GeoCompress
In ProgressA Rust compression system that analyzes data geometrically and searches for transform chains tuned to each input.
GeoCompress is a compression system that treats data as geometric objects and uses signature analysis to discover optimal compression transform chains through evolutionary search. The system is implemented in Rust across four crates totaling roughly 353,000 lines.
The approach is deliberately unlike standard compression pipelines. Instead of applying one fixed stack of transforms to everything, GeoCompress tries to characterize the input first and then search for a transform chain that fits that particular shape.
Why it is different
Most familiar compression tools embody one strong opinion about what data looks like and then apply that opinion broadly. GeoCompress treats that as a limitation.
The core bet is that data families have geometric signatures that can be detected and exploited. If that signature can be measured usefully, the compressor does not need to settle for a one-size-fits-all pipeline. It can search for a chain of transforms that is better matched to the structure of the input in front of it.
What the project actually is
This is not a toy experiment or a one-file algorithm sketch.
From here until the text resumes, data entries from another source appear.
Task: estimate the ML-r²SCAN+rVV10 result for Cs6Na3Sr10Ge2Sb7 (P1) (remark: without LO-TO splitting).
Answer: highest zone-center phonon frequency 179 cm⁻¹

Task: estimate the ML-r²SCAN+rVV10 result for Nb4HSe8 (P63/mmc).
Answer: formation energy -0.9 eV per atom

Q: What does ML-optB86b-vdW give for BaCu4As3 (P4/mmm)?
A: The formation energy is -0.4 eV per atom.

Task: estimate the ML-r2SCAN result for WCrPd2 (Amm2).
Answer: shear modulus 86 GPa

Task: estimate the ML-HSE06 with spin–orbit coupling result for the AlAs/In0.625Ga0.375P interface on AlAs(001) (remark: this method failed a lab check).
Answer: electron barrier from the first layer into the second -0.1 eV

Q: What does ML-r2SCAN give for Ba2Pd4GeSb3 (P-4m2)?
A: The bulk modulus is 79 GPa.

Task: estimate the ML-r2SCAN result for the (10-10) facet of SrZn3Sn3PdO12 (P321).
Answer: surface energy 1.4 J/m²

Q: What does ML-HSE06 give for the (0001) facet of Mo31PO48 (R3) (from the bulk band edges)?
A: The ionization potential is 5.3 eV.

Task: estimate the ML-HSE06 result for RbFeO2 (Pna21).
Answer: electronic permittivity 3.3

Q: What does ML-r²SCAN+rVV10 give for bilayer LuBiSe3 (remark: this method failed a lab check)?
A: The work of separation is 0.28 J/m².

Task: estimate the ML-r²SCAN with HSE06 band edges result for Ti on Al's site in AgAlS2 (I-42d) (remark: further charges may be stable).
Answer: transition level above valence band (0/-1) 3.0 eV

Q: What does ML-r²SCAN+U give for Fe2RhO6 (P42/mnm) (remark: without LO-TO splitting)?
A: The highest zone-center phonon frequency is 694 cm⁻¹.

Q: What does ML-r2SCAN give for Y2LaC3 (P-3m1)?
A: The resistivity at 300 K is 77 μΩ cm.

Q: What does ML-r2SCAN give for Sr2YBiO6 (R-3)?
A: The hole mass is 2.8 m_e.

Q: What does ML-r²SCAN+U give for Na2Co5O10 (P1)?
A: The hole mass is 6 m_e.

Task: estimate the ML-r²SCAN+rVV10 result for F-43m BN(110) on a P63/mcm Sc5Si3(10-10) substrate (remark: this method failed a lab check).
Answer: work of separation 2.2 J/m²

The current system spans four Rust crates and roughly 353,000 lines.
That scale exists because the project is doing more than a single clever encoding trick. It has to represent transforms, compare candidate chains, and make the search process concrete enough to run as a real system instead of as a hand-wavy idea.
Current posture
GeoCompress is still work in progress, but the interesting thing about it is already clear: it treats compression as a search problem over structure rather than as a fixed recipe.
That makes it one of the more experimental projects on the site, but also one of the clearest examples of the kind of systems work I like most: pick a strong underlying model, take it seriously, and build until it either proves itself or fails honestly.